Poetry is Smith's new hobby

Published 2:24 am Wednesday, May 4, 2005

By By LYDIA GRIMES Features writer
Poetry was not her first passion, but after all these years Jane Ward Smith has found something that she really loves to do-write poetry.
She began writing a few years ago for her own pleasure but life was too busy for her to get to involved with it very much. She had deaths in the family and children were getting to the point that they were leaving home.
One of her latest poems is about mothers and with Mothers' Day coming up on Sunday:
Mother's Pearls
Mother was a rare pearl
Even as a little girl
Who was the apple of her father's eye.
She was a rare jewel precious as a pearl.
Mother's beauty was complete
From an inner glow radiating to all she would meet.
Quiet and unassuming like the soft translucent pearl.
Her soft beauty of face
Followed by kindness and quiet grace.
Like the pearl which the oyster formed
From the irritation of sand, just a grain
Mother had her share of pain
But by the grace of God's love within
Her strength and beauty formed
Pearls of wisdom gained through the years
Of joy and tears
She passed along to those she knew
To help them love and grow strong and true
Following pearls of wisdom she shared.
With a song in her heart
She was happy and full of joy as each day began to start.
And with patience and love all the while
She did your work with a smile
Making a happy home for husband and child.
Mother was truly a pearl of great price
For all who touched her life,
Always humble and loving
With hope of eternal life.
I gave her a string of pearls,
Luminous shimmers of pearly white,
To wear around her neck,
for beauty through and through was she
As she lived and great love gave to me.
Smith grew up during a time when things were hard. It was right after the depression and during wartime. Her father had been a cowboy in Quail, Texas, working on the Borland Ranch, which was a massive ranch covering several sections of land. He took his cue from Mr. Borland and later bought several hundred acres of his own, which was eventually divided among his children.
Smith attended school in Double Springs and graduate from Winston County High School in 1954. She never dreamed that she would be able to attend college, but with the advice and help of her chemistry teacher, and the influence of her home economics teacher, she entered college.
In 1955 she went to Berry College near Rome, Ga., and worked her way through college with various jobs. She worked in the laundry room and later worked as a cook at the college guesthouse. In this capacity, she saw and served many of the notables of the day who visited the college. It had been her intention to become a home economics teacher since high school and she set out to accomplish this goal.

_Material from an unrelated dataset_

Computed values

Experimentally, GaAs0.75Sb0.25 (alloy, F-43m) has a band gap of 1.08 eV (film, 300 K, photoemission). Calculations on Se substituting for As (site 1 of 2) in Ga4As3Sb (space group Pmm2) (1 in 12) with HSE06 yield a calculated widest gap near the Fermi level of 0.626 eV and a calculated gap between filled and empty levels of 0.000 eV. With r2SCAN+rVV10, we obtain for a sheet of CaI₂ a calculated widest gap near the Fermi level of 4.417 eV and a calculated gap between filled and empty levels of 4.417 eV. With RS-DDH, we obtain for As substituting for P in Ga2PSb (space group I-42d) (1 in 10) a calculated widest gap near the Fermi level of 1.263 eV and a calculated gap between filled and empty levels of 1.263 eV. With PBEsol0, we obtain for S substituting for Se in MgCd2SeTe2 (space group C2) (1 in 4) a calculated widest gap near the Fermi level of 1.815 eV and a calculated gap between filled and empty levels of 1.815 eV. Calculations on ZrBa₆S₈ (space group Fm3̄m) with RS-DDH yield a calculated widest gap near the Fermi level of 3.737 eV and a calculated gap between filled and empty levels of 3.737 eV. Measurements on LaKS2 (R-3m) find a band gap of 3.82 eV (doped, band edge in photoluminescence excitation). With HSE06, we obtain for an Y-on-La substitution (Y_La) in LaKS₂ (space group R3̄m) (on 1 of 7 sublattice sites) a calculated widest gap near the Fermi level of 3.489 eV and a calculated gap between filled and empty levels of 3.489 eV. Calculations on a neutral Mn-on-At antisite in MnAt2 (space group C2/m) (36-atom cell) with HSE06 (remark: doubtful) yield a calculated widest gap near the Fermi level of 0.822 eV. With AM05, we obtain for a Ga-on-Hg substitution (Ga_Hg) in Zn₂HgSSe₂ (space group P3m1) (on 1 of 4 sublattice sites) a calculated widest gap near the Fermi level of 0.316 eV and a calculated gap between filled and empty levels of 0.000 eV. Calculations on W3MoSe5Te3 (space group P1) with rVV10 (remark: doubtful: it relaxed to a cell whose proportions differ from the given one's by over 8%) yield a calculated widest gap near the Fermi level of 0.798 eV and a calculated gap between filled and empty levels of 0.798 eV. Calculations on a Hg-on-In substitution (Hg_In) (site 2 of 2) in InKCl₃ (space group R3̄) (on 1 of 8 sublattice sites) with OFR2 yield a calculated widest gap near the Fermi level of 1.630 eV and a calculated gap between filled and empty levels of 0.000 eV. In experiments on undoped SiO2 (amorphous, fused silica), the band gap is 9.0 eV (298 K). Calculations on an Au-on-Si substitution (Au_Si) in SiO₂ (space group P6₃22) (on 1 of 12 sublattice sites) with GW (G0W0@r2SCAN) yield a calculated widest gap near the Fermi level of 3.088 eV and a calculated gap between filled and empty levels of 3.051 eV. With HSE06, we obtain for GaMnMg₂N₄ (space group Pmn2₁) a calculated widest gap near the Fermi level of 1.600 eV, a calculated gap between filled and empty levels of 1.600 eV and a largest spin moment on one atom of 1.897 μB. Calculations on a C-on-P substitution (C_P) (next to 1 Al and 3 Ga) in Al₂Ga₂NP₃ (space group P3m1) (x_C = 8.33%) with SCAN+rVV10 yield a calculated widest gap near the Fermi level of 0.492 eV and a calculated gap between filled and empty levels of 0.000 eV. Calculations on a neutral Pb self-interstitial (Pbᵢ) in PbTi₂Ba₃O₉ (space group Amm2) (simulation box of 30 atoms) with HSE06 yield a calculated widest gap near the Fermi level of 0.327 eV and a calculated gap between filled and empty levels of 0.000 eV. Calculations on a neutral Sc antisite on the Cr site (Sc_Cr) in CrScS₃ (space group R3̄) (simulation box of 30 atoms) with mBEEF yield a calculated widest gap near the Fermi level of 1.348 eV and a calculated gap between filled and empty levels of 1.348 eV. Experiment gives undoped MgGeO3 (Pbca) an optical gap of 5.68 eV (polycrystal, 295 K, diffuse reflectance). Calculations on a P-on-Mg substitution (P_Mg) in ilmenite-type MgGeO₃ (on 1 of 8 sublattice sites) with HSE06 yield a calculated widest gap near the Fermi level of 2.052 eV, a calculated gap between filled and empty levels of 1.382 eV, a net spin moment of the cell of 1 μB and a largest spin moment on one atom of 0.385 μB. With PBE0, we obtain for a neutral Cu interstitial defect (Cuᵢ) in RuBaSbO₆ (space group P312) (simulation box of 27 atoms) (remark: doubtful) a calculated widest gap near the Fermi level of 1.152 eV. With PBEsol+SOC, we obtain for a Si-on-As substitution (Si_As) in Sr₂Cs₂PAs (space group P4mm) (x_Si = 25%) (remark: doubtful) a calculated widest gap near the Fermi level of 0.439 eV. Calculations on Sr₂Ba₂Ge₂AsSe₇ (space group P1) (closely spaced dopants) with HSE06 yield a calculated widest gap near the Fermi level of 1.967 eV and a calculated gap between filled and empty levels of 1.967 eV. With HSE06, we obtain for Ga₁₁NbSe₁₈ (space group P1) a calculated widest gap near the Fermi level of 1.479 eV, a calculated gap between filled and empty levels of 1.479 eV and a largest spin moment on one atom of 1.279 μB. With HSE06, we obtain for a neutral Ac-site vacancy (V_Ac) in a sheet of PtAcI (simulation box of 24 atoms) a calculated widest gap near the Fermi level of 1.092 eV and a calculated gap between filled and empty levels of 0.000 eV. With DD-r2SCANH, we obtain for a Br-on-F substitution (Br_F) in PtS₄F (space group P1̄) (on 1 of 4 sublattice sites) a calculated widest gap near the Fermi level of 2.697 eV and a calculated gap between filled and empty levels of 2.697 eV. Calculations on H₄MnPO₅F (space group P1̄) with HSE06 yield a calculated widest gap near the Fermi level of 5.102 eV, a calculated gap between filled and empty levels of 5.102 eV and a largest spin moment on one atom of 4.627 μB. With PBEsol, we obtain for S substituting for Se (site 2 of 2) in Mg2Cd2Se3Te (space group C2) (1 in 12) a calculated widest gap near the Fermi level of 1.375 eV and a calculated gap between filled and empty levels of 1.375 eV.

Her first job was to have been in Georgia, but the teacher she was to replace decided to stay on, leaving Smith without a job. Fate stepped in the form of an encounter between Peggy Bracken and Smith's old home economics teacher. The two were sitting across the table from one another in Montevallo and Bracken mentioned that she would not be returning to her job as home economics teacher at W.S. Neal because she was pregnant. Smith's teacher recommended her for the job as home economics teacher at W.S. Neal High School.
After teaching at Neal for a couple of years, she went to Tallassee for about a year and a half. At that time she married James Smith, whom she had met while at Neal. She came back to teach at Neal where she began her long 30 years career of teaching.
She retired in 1989 from teaching and has been a tupper ware salesperson and a substitute teacher in the intervening years. She has been on mission trips with the church.
She and James, who is deceased, had three sons, Jeffrey Allen, James Timothy and Chris. There are also two grandchildren.